Columbus officials will consider regulations for solar fields after Bartholomew County approved its new zoning regulations on the fields last November.
The city planning department has included “revision of the Columbus zoning regulations to include standards for commercial solar energy facilities” as one of the projects planned for this year.
“I think this is probably a summer start also, following up with the work the county did last year around zoning ordinance regulations for those large-scale commercial solar facilities with a city process that would ideally result in amendments to the city zoning ordinance as well,” City/County Planning Director Jeff Bergman said. “Hopefully something that works in coordination with where the county is, but not necessarily.”
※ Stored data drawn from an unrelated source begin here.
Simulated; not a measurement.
{"formula": "Na3RhTi2S6", "space_group": "C2/m", "property": "electric field gradients and quadrupole couplings", "method": {"name": "r²SCAN", "program": "dft", "known_error": "In our tests on 74 crystals, none a known magnet or with a U, 83 quadrupole couplings lay typically 10% from the measured ones, but small ones can be far off, and in four salts with nearly degenerate d orbitals Fe's Mössbauer splittings were mostly 1.6 to 3 times too large."}, "notes": ["The gradients are for atoms at rest. Vzz is the tensor's principal value of largest size. A coupling is the size of eQVzz/h, for the isotope's tabulated quadrupole moment Q (Stone, IAEA, INDC(NDS)-0833, 2021). A site's number counts its element's sites in the structure's order.", "The gradients are those of the magnetic state, whose order, uneven filling of the orbitals or slight distortion can give a site a gradient or an asymmetry that the structure's symmetry forbids. Where it makes a site's atoms differ, the largest is given. An NQR line leaves out the hyperfine field of that order, which would split it.", "The remaining notes are on the crystal's structure and ground state.", "r²SCAN can choose the wrong magnetic order, or give one to a crystal that really has none."], "caution": "Some of these results are doubtful; see the notes after them.", "values": {"sites": {"Na1": {"Vzz_1e21_V_per_m2": 0.68, "asymmetry": 0.82, "Vzz_axis": "at 85° to its shortest bond (to S)", "isotope": "23Na", "quadrupole_coupling_size_MHz": 1.7, "highest_NQR_line_MHz": 0.943}, "Na2": {"Vzz_1e21_V_per_m2": -0.62, "asymmetry": 0.06, "Vzz_axis": "at 65° to its shortest bond (to S)", "isotope": "23Na", "quadrupole_coupling_size_MHz": 1.56, "highest_NQR_line_MHz": 0.782}, "Na3": {"Vzz_1e21_V_per_m2": -0.5, "asymmetry": 0.44, "Vzz_axis": "at 50° to its shortest bond (to S)", "isotope": "23Na", "quadrupole_coupling_size_MHz": 1.25, "highest_NQR_line_MHz": 0.644}, "Na4": {"Vzz_1e21_V_per_m2": -0.69, "asymmetry": 0.28, "Vzz_axis": "at 23° to its shortest bond (to S)", "isotope": "23Na", "quadrupole_coupling_size_MHz": 1.72, "highest_NQR_line_MHz": 0.873}, "Rh": {"Vzz_1e21_V_per_m2": 1.59, "asymmetry": 0.54}, "Ti": {"Vzz_1e21_V_per_m2": -2.61, "asymmetry": 0.29, "isotope": "49Ti", "quadrupole_coupling_size_MHz": 15.6, "highest_NQR_line_MHz": 3.31}, "S1": {"Vzz_1e21_V_per_m2": 8.15, "asymmetry": 0.15, "isotope": "33S", "quadrupole_coupling_size_MHz": 13.7, "highest_NQR_line_MHz": 6.86}, "S2": {"Vzz_1e21_V_per_m2": 7.38, "asymmetry": 0.21, "isotope": "33S", "quadrupole_coupling_size_MHz": 12.4, "highest_NQR_line_MHz": 6.24}, "S3": {"Vzz_1e21_V_per_m2": 6.66, "asymmetry": 0.24, "isotope": "33S", "quadrupole_coupling_size_MHz": 11.2, "highest_NQR_line_MHz": 5.64}, "S4": {"Vzz_1e21_V_per_m2": 8.18, "asymmetry": 0.13, "isotope": "33S", "quadrupole_coupling_size_MHz": 13.7, "highest_NQR_line_MHz": 6.88}}}, "structure": {"cell": {"a": 13.331, "b": 10.73, "c": 6.154, "beta": 98.62}, "sites": [["Na", "2a", 0, 0, 0], ["Na", "2d", 0, 0.5, 0.5], ["Na", "4g", 0, 0.3305, 0], ["Na", "4h", 0, 0.1707, 0.5], ["Rh", "4i", 0.2485, 0, 0.759], ["Ti", "8j", 0.2491, 0.159, 0.2309], ["S", "4i", 0.1484, 0, 0.3982], ["S", "4i", 0.3604, 0, 0.1112], ["S", "8j", 0.1422, 0.1643, 0.875], ["S", "8j", 0.1528, 0.3385, 0.3776]], "relaxed_in": "r²SCAN", "starting_structure": "a calculated one from the Alexandria database"}, "ground_state": {"method": "r²SCAN", "program": "dft", "energy_above_hull_meV_per_atom": 30, "magnetic_order": "ferromagnetic", "kind_of_order_is_decided_in_this_method": false}, "notes_on_the_results": {"notes": ["Where the asymmetry is near 1, Vzz's sign and axis say little.", "The remaining notes are on the crystal's structure and ground state.", "The crystal's relaxation began in space group C2/m with 12 atoms in the primitive cell, and didn't keep that symmetry.", "The magnetic order is undecided, since an order that lay near or below parallel spins in rougher runs has no final run on this structure.", "Calculated moments can open a gap as narrow as this crystal's in one that is really a metal, as r²SCAN's do in TaSe₂, though a real gap may also be wider."]}, "run_times": {"this_property": ["r²SCAN single point with electric field gradients (48 atoms, 48 k-points, spin-polarised): 1.9 min on 16 vCPUs (Intel Xeon)."]}}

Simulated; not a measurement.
{"formula": "Rb4Y3HfS8", "space_group": "R-3m", "property": "relaxed structure and formation energy", "method": {"name": "r²SCAN+rVV10", "program": "dft"}, "notes": ["A learned potential took the relaxation's first steps, and DFT finished it. No distortion of lower symmetry was looked for, except any that an order of spins or orbitals brings, so the crystal may be unstable against one.", "The values with spin–orbit coupling rest on a further run, with no atom moved. All the others leave it out.", "The hull is built from a list of measured and predicted phases of these elements, in the same method. Most of those were relaxed by a learned potential and then loosely by DFT, which in a few left the potential's cell as it was.", "In our tests the cohesive energies of 22 transition metals missed by 0.4 eV per atom on average, and a compound carries its elements' errors in proportion.", "The states at the Fermi level are averaged over about 0.1 eV.", "A label such as Rb1 counts that element's sites, in the structure's order.", "Our list of phases has no other structure of this formula, so none was compared."], "values": {"formation_energy_eV_per_atom": -2.035, "energy_above_hull_meV_per_atom": 35, "cohesive_energy_eV_per_atom": 5.01, "band_gap_eV": 0.0, "states_at_fermi_level_per_eV_per_atom": 0.3, "unenhanced_sommerfeld_coefficient_mJ_per_K2_per_mol_of_atoms": 0.71, "density_g_per_cm3": 4.19, "volume_Å3_per_atom": 25.85, "magnetic_order": "none", "formation_energy_with_spin_orbit_eV_per_atom": -2.035, "band_gap_with_spin_orbit_eV": 0.0, "states_at_fermi_level_with_spin_orbit_per_eV_per_atom": 0.3, "dimensions_of_bonding": 3, "is_polar": false, "nearest_neighbours_Å": {"Hf–S": 2.62, "Y–S": 2.74, "Rb–S": 3.24}, "neighbours": {"Rb1": "6 S at 3.36 Å [RbS₆ octahedron, angles 76 to 104°]", "Rb2": "6 S (4 at 3.24 and 2 at 3.25 Å)", "Y": "6 S (2 at 2.74 and 4 at 2.76 Å) [YS₆ octahedron, angles 82 to 98°]", "Hf": "6 S at 2.62 Å [HfS₆ octahedron]", "S1": "3 Y at 2.74 Å and 3 Rb at 3.25 Å", "S2": "1 Hf at 2.62 Å, 2 Y at 2.76 Å and 3 Rb (2 at 3.24 and 1 at 3.36 Å)"}, "shortest_distances_of_other_pairs_Å": {"Rb–Rb": 3.96, "Y–Y": 3.96, "Y–Hf": 3.96}, "lowest_mixture_of_other_formulas": [{"formula": "RbYS2", "space_group": "R-3m", "share_of_atoms": 0.75, "formation_energy_eV_per_atom": -2.182, "structure_is_from": "the Materials Project"}, {"formula": "Rb2HfS3", "space_group": "Pnma", "share_of_atoms": 0.188, "formation_energy_eV_per_atom": -1.735, "structure_is_from": "Alexandria"}, {"formula": "HfS", "space_group": "P-6m2", "share_of_atoms": 0.062, "formation_energy_eV_per_atom": -1.741, "structure_is_from": "the Materials Project"}], "energy_above_that_mixture_meV_per_atom": 35}, "structure": {"cell": {"a": 7.919, "c": 22.848}, "sites": [["Rb", "3a", 0, 0, 0], ["Rb", "9e", 0.5, 0, 0], ["Y", "9d", 0.5, 0, 0.5], ["Hf", "3b", 0, 0, 0.5], ["S", "6c", 0, 0, 0.2324], ["S", "18h", 0.1584, 0.8416, 0.5638]], "relaxed_in": "r²SCAN+rVV10", "before_relaxation": {"source": "a calculated one from the Alexandria database", "space_group": "R-3m", "cell": {"a": 7.996, "c": 23.073}, "sites": [["Rb", "3a", 0, 0, 0], ["Rb", "9e", 0.5, 0, 0], ["Y", "9d", 0.5, 0, 0.5], ["Hf", "3b", 0, 0, 0.5], ["S", "6c", 0, 0, 0.2319], ["S", "18h", 0.1581, 0.8419, 0.5632]]}}, "notes_on_the_results": {"notes": ["Through its 6 S, Y shares edges with 4 Y and 2 Hf. Through its 6 S, Hf shares edges with 6 Y. That count leaves out Rb.", "The formation energy is relative to bcc Rb, hcp Y (ferromagnetic in r²SCAN+rVV10, unlike the real metal; the moments lower that metal by about 40 meV per Y atom), hcp Hf and orthorhombic S₈.", "No lower state came from starting with parallel spins. The relaxation ended with a net 0.22 μB in its cell of 16 atoms, which counts as only a trace, so the final run had no spin.", "Its Fermi level lies about 0.4 eV above a gap of about 2.3 eV, with 1 electron between them for every 16 atoms."], "on_the_method": {"known_error": "On compounds with a large volume per atom in our tests, it missed measured formation enthalpies by 0.06 eV per atom and volumes by 1.7% on average. Its competing phases and elements may have used any of our builds. Put on one zero, their energies agreed within 0.13 meV per atom in nine of ten, but about one magnetic run in fifty ended in another state."}}, "run_times": {"relaxation_and_ground_state": ["The learned potential PET-MAD, first guess at the structure, which DFT may not use (16 atoms): 9 s on 4 vCPUs (AMD EPYC).", "r²SCAN+rVV10 single point, 2 runs (16 atoms): 24 s (108 k-points, light settings) and 29 s (25 k-points, spin-polarised) on 4 vCPUs (Intel Xeon).", "r²SCAN+rVV10 single point, 3 runs (16 atoms): from 8 s (108 k-points, spin-polarised, light settings) to 21 s (675 k-points) on 16 vCPUs (Intel Xeon), summing to 46 s.", "r²SCAN+rVV10 relaxation (16 atoms, 108 k-points, spin-polarised, 6 steps): 38 s on 16 vCPUs (Intel Xeon).", "r²SCAN+rVV10 single point with band energies (16 atoms, 100 k-points, bands at 90 k-points): 17 s on 16 vCPUs (Intel Xeon).", "r²SCAN+rVV10 single point with density of states (16 atoms, 4×4×4 k-mesh, 8×8×8 k-mesh for the density of states): 9 s on 16 vCPUs (Intel Xeon).", "r²SCAN+rVV10+SOC single point with density of states (16 atoms, 4×4×4 k-mesh, 8×8×8 k-mesh for the density of states): 46 s on 16 vCPUs (Intel Xeon).", "Together these used 46 vCPU-minutes."]}}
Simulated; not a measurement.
{"formula": "Rb4Ge(P2S6)2", "space_group": "C2/c", "property": "relaxed structure and ground state", "method": {"name": "RPBE", "program": "dft", "in_general": "The crystal is relaxed with density functional theory in a plane-wave PAW code, using RPBE, a GGA functional, with spin. DFT starts from a learned potential's guess (PET-MAD or PET-OMat) where that lies near the starting structure, and from the starting structure too where the guess goes far. A few collinear magnetic orders are tried wherever a moment survives, and the relaxation keeps the starting symmetry unless such an order lowers it. All this is at 0 K, for perfectly ordered crystals, without zero-point energy, spin–orbit coupling, a Hubbard U or long-range dispersion forces."}, "values": {"volume_Å3_per_atom": 35.35, "density_g_per_cm3": 2.06, "formation_energy_eV_per_atom": -0.669, "band_gap_eV": 2.26, "least_direct_gap_eV": 2.29, "magnetic_order": "none"}, "structure": {"cell": {"a": 13.85, "b": 8.763, "c": 25.257, "beta": 104.37}, "sites": [["Rb", "8f", 0.107, 0.0611, 0.1756], ["Rb", "8f", 0.1981, 0.4858, 0.544], ["Ge", "4e", 0, 0.525, 0.25], ["P", "8f", 0.0985, 0.3125, 0.8707], ["P", "8f", 0.1407, 0.4315, 0.3806], ["S", "8f", 0.0435, 0.3168, 0.4119], ["S", "8f", 0.0489, 0.3421, 0.6846], ["S", "8f", 0.0755, 0.2315, 0.9401], ["S", "8f", 0.13, 0.3761, 0.2939], ["S", "8f", 0.1894, 0.1984, 0.8341], ["S", "8f", 0.2152, 0.0888, 0.5806]], "relaxed_in": "RPBE", "starting_structure": "a measured one from the Crystallography Open Database", "before_relaxation": {"space_group": "C2/c", "cell": {"a": 12.322, "b": 8.046, "c": 23.574, "beta": 100.62}, "sites": [["Rb", "8f", 0.0935, 0.0725, 0.1861], ["Rb", "8f", 0.1882, 0.4802, 0.5482], ["Ge", "4e", 0, 0.5259, 0.25], ["P", "8f", 0.0905, 0.2996, 0.8719], ["P", "8f", 0.146, 0.4361, 0.3837], ["S", "8f", 0.0431, 0.303, 0.4194], ["S", "8f", 0.0674, 0.343, 0.6817], ["S", "8f", 0.0683, 0.2154, 0.9465], ["S", "8f", 0.1393, 0.3682, 0.2941], ["S", "8f", 0.1826, 0.1726, 0.8266], ["S", "8f", 0.1983, 0.0642, 0.5784]]}}, "measured": ["Measured at an unlisted temperature: a = 12.322 Å, b = 8.046 Å, c = 23.574 Å and β = 100.62° (Morris et al., Journal of the American Chemical Society, 2012; COD 4119039). The relaxed volume is 29.3% larger. In the measured cell, the relaxed fractional coordinates put the farthest atom 0.34 Å from its measured place. One Rb atom's nearest neighbours in the measured crystal include S at 3.54 Å, and in the relaxed one those two lie 4.16 Å apart."], "notes_on_the_results": {"notes": ["Relaxed Rb₄Ge(P₂S₆)₂: space group C2/c, 42 atoms in the primitive cell, 35.35 Å³ per atom, 2.06 g/cm³", "Neighbours: Rb1 has 6 S at 3.39 to 4.02 Å [1 more S at 4.22 Å]. Rb2 has 7 S at 3.59 to 4.16 Å [2 more S at 4.37 to 4.50 Å]. Ge has 4 S (2 at 2.26 and 2 at 2.28 Å) [GeS₄ tetrahedron, angles 106 to 118°]. P1 and P2 have 3 S at 1.99 to 2.21 Å and 1 P at 2.32 Å. S1 has 1 P at 1.99 Å and 3 Rb (1 at 3.46, 1 at 3.79 and 1 at 4.16 Å). S2 has 1 P at 2.18 Å, 1 Ge at 2.26 Å (P–S–Ge 97°) and 1 Rb at 3.64 Å. S3 and S5 have 1 P at 1.99 to 2.00 Å and 2 Rb at 3.58 to 3.74 Å. S4 has 1 P at 2.21 Å, 1 Ge at 2.28 Å (P–S–Ge 102°) and 2 Rb at 3.89 and 4.02 Å. S6 has 1 P at 2.00 Å and 3 Rb (1 at 3.39, 1 at 3.59 and 1 at 3.70 Å). The shortest Rb–P distance is 4.03 Å.", "Formation energy: −0.669 eV per atom, from bcc Rb (space group Im-3m), Ge (space group Fd-3m), black P (space group Cmce; measured enthalpies usually start from red P or else from white P, which lies higher) and orthorhombic S₈ (space group Fddd).", "Magnetism: no moments survive from a start with parallel spins.", "Band gap (RPBE): 2.26 eV, indirect, from the zone-boundary point k = (0.5, 0.5, −0.5) to Γ. The least direct gap is 2.29 eV, at Γ. Here k is in the reciprocal axes of the conventional cell."]}, "run_times": {"this_calculation": ["The learned potential PET-MAD, first guess at the structure, which DFT may not use (42 atoms): 11 s on 4 vCPUs (Intel Xeon).", "RPBE single point (42 atoms, 9 k-points, spin-polarised): 14 s on 16 vCPUs (AMD EPYC).", "RPBE relaxation, 3 runs (42 atoms): from 15 s (36 k-points, 2 steps) to 31 s (9 k-points, 8 steps) on 16 vCPUs (AMD EPYC), summing to 66 s.", "RPBE single point with band energies, 3 runs (42 atoms, 9 k-points): from 19 s (bands at 30 k-points) to 41 s (bands at 36 k-points) on 16 vCPUs (AMD EPYC), summing to 86 s.", "Together these used 45 vCPU-minutes."]}}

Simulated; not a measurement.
{"formula": "CsRbHfTe3", "space_group": "C2/c", "property": "relaxed structure and formation energy", "method": {"name": "r²SCAN+rVV10", "program": "dft"}, "notes": ["The values with spin–orbit coupling rest on a further run, with no atom moved. All the others leave it out.", "The hull is built from a list of measured and predicted phases of these elements, in the same method. Most of those were relaxed by a learned potential and then loosely by DFT, which in a few left the potential's cell as it was.", "In our tests the cohesive energies of 22 transition metals missed by 0.4 eV per atom on average, and a compound carries its elements' errors in proportion.", "A label such as Te1 counts that element's sites, in the structure's order.", "The formation energy is relative to bcc Cs, bcc Rb, hcp Hf and trigonal Te.", "Our list of phases has no other structure of this formula, so none was compared.", "The gap in r²SCAN+rVV10 is typically 20 to 30% too narrow, by our tests."], "values": {"formation_energy_eV_per_atom": -1.166, "energy_above_hull_meV_per_atom": 39, "cohesive_energy_eV_per_atom": 3.8, "band_gap_eV": 1.36, "gap_is_direct": false, "least_direct_gap_eV": 1.54, "density_g_per_cm3": 5.15, "volume_Å3_per_atom": 41.86, "magnetic_order": "none", "formation_energy_with_spin_orbit_eV_per_atom": -1.162, "band_gap_with_spin_orbit_eV": 1.35, "least_direct_gap_with_spin_orbit_eV": 1.52, "dimensions_of_bonding": 3, "is_polar": false, "nearest_neighbours_Å": {"Hf–Te": 2.73, "Rb–Te": 3.44, "Cs–Te": 3.88}, "neighbours": {"Cs": "8 Te at 3.88 to 4.22 Å [distorted CsTe₈ cube]", "Rb": "5 Te (1 at 3.44, 2 at 3.53 and 2 at 3.57 Å)", "Hf": "5 Te (1 at 2.73, 2 at 2.78 and 2 at 2.91 Å) [HfTe₅ trigonal bipyramid]", "Te1": "1 Hf at 2.73 Å, 1 Rb at 3.44 Å and 4 Cs (2 at 3.88 and 2 at 4.12 Å)", "Te2": "2 Hf at 2.78 and 2.91 Å (91° apart), 2 Rb at 3.53 and 3.57 Å and 2 Cs at 4.14 and 4.22 Å"}, "lowest_mixture_of_other_formulas": [{"formula": "Cs2HfTe3", "space_group": "Cmcm", "share_of_atoms": 0.5, "formation_energy_eV_per_atom": -1.227, "structure_is_from": "Alexandria"}, {"formula": "Rb2HfTe3", "space_group": "P2_1/c", "share_of_atoms": 0.5, "formation_energy_eV_per_atom": -1.182, "structure_is_by_analogy": true}], "energy_above_that_mixture_meV_per_atom": 39}, "structure": {"cell": {"a": 8.032, "b": 17.473, "c": 7.573, "beta": 109.03}, "sites": [["Cs", "4e", 0, 0.2475, 0.25], ["Rb", "4e", 0, 0.6041, 0.25], ["Hf", "4e", 0, 0.9575, 0.25], ["Te", "4e", 0, 0.8011, 0.25], ["Te", "8f", 0.2295, 0.0495, 0.5214]], "relaxed_in": "r²SCAN+rVV10", "before_relaxation": {"source": "a calculated one from the Alexandria database", "space_group": "C2/c", "cell": {"a": 8.562, "b": 17.325, "c": 7.714, "beta": 104.42}, "sites": [["Cs", "4e", 0, 0.2371, 0.25], ["Rb", "4e", 0, 0.5933, 0.25], ["Hf", "4e", 0, 0.9541, 0.25], ["Te", "4e", 0, 0.7966, 0.25], ["Te", "8f", 0.2144, 0.044, 0.5071]]}}, "notes_on_the_results": {"notes": ["DFT reaches this structure both by itself and after a learned potential has taken the relaxation's first steps. No distortion of lower symmetry was looked for, except any that an order of spins or orbitals brings, so the crystal may be unstable against one.", "Through its 5 Te, Hf shares edges with 2 Hf. That count leaves out Cs and Rb.", "No moments survive from a start with parallel spins.", "The band gap is indirect, from the zone-boundary point k = (0, 1, 0) to a point near k = (0.72, 0, −0.38). The least direct gap lies at the zone-boundary point k = (0, 1, 0). Here k is in the reciprocal axes of the conventional cell."], "on_the_method": {"known_error": "On compounds with a large volume per atom in our tests, it missed measured formation enthalpies by 0.06 eV per atom and volumes by 1.7% on average. Its competing phases and elements may have used any of our builds. Put on one zero, their energies agreed within 0.13 meV per atom in nine of ten, but about one magnetic run in fifty ended in another state."}}, "run_times": {"relaxation_and_ground_state": ["The learned potential PET-MAD, first guess at the structure, which DFT may not use (12 atoms): 17 s on 4 vCPUs (Intel Xeon).", "r²SCAN+rVV10 single point, 2 runs (12 atoms, 3×3×3 k-mesh, spin-polarised): 12 to 19 s each on 16 vCPUs (Intel Xeon).", "r²SCAN+rVV10 single point (12 atoms, 20 k-points): 13 s on 4 vCPUs (Intel Xeon).", "r²SCAN+rVV10 relaxation, 4 runs (12 atoms): from 14 s (20 k-points, 2 steps) to 16 s (90 k-points, 2 steps) on 16 vCPUs (Intel Xeon), summing to 61 s.", "r²SCAN+rVV10 single point with band energies, 2 runs (12 atoms, 3×3×3 k-mesh): 18 s (bands at 69 k-points) and 18 s (bands at 24 k-points) on 16 vCPUs (Intel Xeon).", "r²SCAN+rVV10 single point with band energies (12 atoms, 3×3×3 k-mesh, bands at 10 k-points): 19 s on 4 vCPUs (Intel Xeon).", "r²SCAN+rVV10+SOC single point with band energies (12 atoms, 20 k-points, bands at 12 k-points): 33 s on 16 vCPUs (Intel Xeon).", "Together these used 46 vCPU-minutes."]}}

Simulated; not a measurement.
{"formula": "CdMoTeO6", "space_group": "P-42_1m", "property": "relaxed structure and ground state", "method": {"name": "r²SCAN", "program": "dft", "spin_orbit_shift_from": {"band gap": "r²SCAN+SOC", "formation energy": "r²SCAN+SOC"}, "in_general": "The crystal is relaxed with density functional theory in a plane-wave PAW code, using r²SCAN, a meta-GGA functional, with spin. DFT starts from a learned potential's guess (PET-MAD or PET-OMat) where that lies near the starting structure, and from the starting structure too where the guess goes far. A few collinear magnetic orders are tried wherever a moment survives, and the relaxation keeps the starting symmetry unless such an order lowers it. All this is at 0 K, for perfectly ordered crystals, without zero-point energy, spin–orbit coupling, a Hubbard U or long-range dispersion forces."}, "values": {"volume_Å3_per_atom": 14.17, "density_g_per_cm3": 5.62, "formation_energy_eV_per_atom": -1.642, "cohesive_energy_eV_per_atom": 4.53, "band_gap_eV": 3.55, "least_direct_gap_eV": 3.62, "formation_energy_with_spin_orbit_eV_per_atom": -1.634, "band_gap_with_spin_orbit_eV": 3.52, "magnetic_order": "none"}, "structure": {"cell": {"a": 5.286, "c": 9.128}, "sites": [["Cd", "2a", 0, 0, 0], ["Mo", "2c", 0, 0.5, 0.3135], ["Te", "2c", 0, 0.5, 0.7423], ["O", "4e", 0.1814, 0.6814, 0.4277], ["O", "4e", 0.2825, 0.7825, 0.7873], ["O", "4e", 0.3077, 0.8077, 0.1233]], "relaxed_in": "r²SCAN", "starting_structure": "a measured one from the Crystallography Open Database", "before_relaxation": {"space_group": "P-42_1m", "cell": {"a": 5.286, "c": 9.066}, "sites": [["Cd", "2a", 0, 0, 0], ["Mo", "2c", 0, 0.5, 0.314], ["Te", "2c", 0, 0.5, 0.7424], ["O", "4e", 0.1803, 0.6803, 0.4299], ["O", "4e", 0.2821, 0.7821, 0.7872], ["O", "4e", 0.309, 0.809, 0.1231]]}}, "measured": ["Measured at an unlisted temperature: a = 5.286 Å and c = 9.066 Å (Zhao et al., Journal of Materials Chemistry C, 2013; COD 7233205). The relaxed volume is 0.7% larger. In the measured cell, the relaxed fractional coordinates put every atom within 0.03 Å of its measured place."], "notes_on_the_results": {"notes": ["Relaxed CdMoTeO₆: space group P-42_1m, 18 atoms in the primitive cell, 14.17 Å³ per atom, 5.62 g/cm³", "Neighbours: Cd has 8 O (4 at 2.22 and 4 at 2.71 Å). Mo has 4 O (2 at 1.71 and 2 at 1.87 Å) [MoO₄ tetrahedron, angles 105 to 121°]. Te has 4 O (2 at 1.89 and 2 at 2.15 Å, the nearest two 99° apart). O1 has 1 Mo at 1.71 Å. O2 has 1 Mo at 1.87 Å, 1 Te at 2.15 Å (Mo–O–Te 140°) and 2 Cd at 2.71 Å. O3 has 1 Te at 1.89 Å and 2 Cd at 2.22 Å. The shortest Cd–Cd distance is 3.74 Å and Cd–Mo 3.90 Å.", "The strongest bonds, judged by their lengths, form layers, and the shortest contact between those is O–O at 3.04 Å.", "Formation energy: −1.642 eV per atom, from hcp Cd (space group P6_3/mmc), bcc Mo (space group Im-3m), trigonal Te (space group P3_121) and O₂ molecules.", "Magnetism: no moments survive from a start with parallel spins.", "Band gap (r²SCAN): 3.55 eV, indirect, from a point near k = (0.44, 0.4, 0.5) to a point near k = (0.46, 0, 0.5). The least direct gap is 3.62 eV, at a point near k = (0.45, 0.06, 0.5). Here k is in the reciprocal axes of the conventional cell.", "Band gap in r²SCAN, with spin–orbit coupling: 3.52 eV, against 3.55 eV without it. With it the least direct gap is 3.59 eV.", "In r²SCAN the coupling raises the formation energy by 0.008 eV per atom, to −1.634."]}, "run_times": {"this_calculation": ["r²SCAN single point, 2 runs (18 atoms, 36 k-points): 7 s and 12 s (spin-polarised) on 4 vCPUs (AMD EPYC).", "r²SCAN relaxation (18 atoms, 36 k-points, 7 steps): 16 s on 4 vCPUs (AMD EPYC).", "r²SCAN relaxation (18 atoms, 150 k-points, 2 steps): 17 s on 16 vCPUs (Intel Xeon).", "r²SCAN single point with band energies, 4 runs (18 atoms, 36 k-points): from 9 s (bands at 7 k-points) to 17 s (bands at 39 k-points) on 4 vCPUs (AMD EPYC), summing to 59 s.", "r²SCAN+SOC single point with band energies (18 atoms, 36 k-points, bands at 14 k-points): 39 s on 16 vCPUs (Intel Xeon).", "Together these used 21 vCPU-minutes."]}}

He confirmed that the process of consideration would be as follows:
- The city plan commission would have the proposed zoning ordinance changes on its agenda as a discussion item initially.
- The commission would vote at a later meeting to send a recommendation to Columbus City Council regarding the changes.
- City council would then vote on whether to approve the changes (with two readings required for approval).
The county’s ordinance on commercial solar energy systems was instituted in November, with the Bartholomew County Plan Commission voting 6-1 to approve changes submitted by the county commissioners, which differed from the plan commission’s original recommendations. The full ordinance can be accessed on the City of Columbus-Bartholomew County Planning Department website.
A commercial solar energy system is defined as “a system that captures and converts solar energy into electricity for the primary purpose of wholesale sales of generated electricity and for use in locations other than where it is generated.”
“This definition does not include residential or other uses with solar arrays capturing solar energy for primarily on-site use, with any excess amounts supplied to the electrical grid,” the ordinance states.
Throughout the ordinance’s development, county officials have heard from a large number of individuals with varying perspectives on how stringent regulations should be.
“I’ve been a (county) commissioner for almost two years, and this is the most contentious issue to come before us,” said Tony London, who also sits on the plan commission, in the fall. “Some say animal control is more contentious, but this issue has resulted in the most feedback.”
Per the approved county ordinance, setbacks of a solar field must be 200 feet from all non-participating property lines, as well as any nearby schools, churches and residential zoning districts. Additionally, setbacks must be 500 feet from all non-participating residences. No exceptions will be made unless both property owners sign a waiver.
For each proposed solar field development in the county, a public hearing will be held before the Bartholomew County Board of Zoning Appeals before board members take a vote based on a specific set of criteria. Planning officials have said that the provisions of the ordinance are flexible, and the board of zoning appeals has the authority to place conditions on developments.
The effort to update Columbus zoning regulations with commercial solar energy standards was just one of the projects listed on the planning department’s work plan, which Bergman has described as “the projects and the big picture tasks” that the department anticipates spending time on over the next couple of years.
The plan estimates that work on the “Columbus Commercial Solar Zoning Ordinance Update” could occur from May to October.
Another suggested future project for further down the road is the creation of “Solar Energy Compatible Housing Requirements / Guidelines,” such as proper roof exposures for future solar panel installations.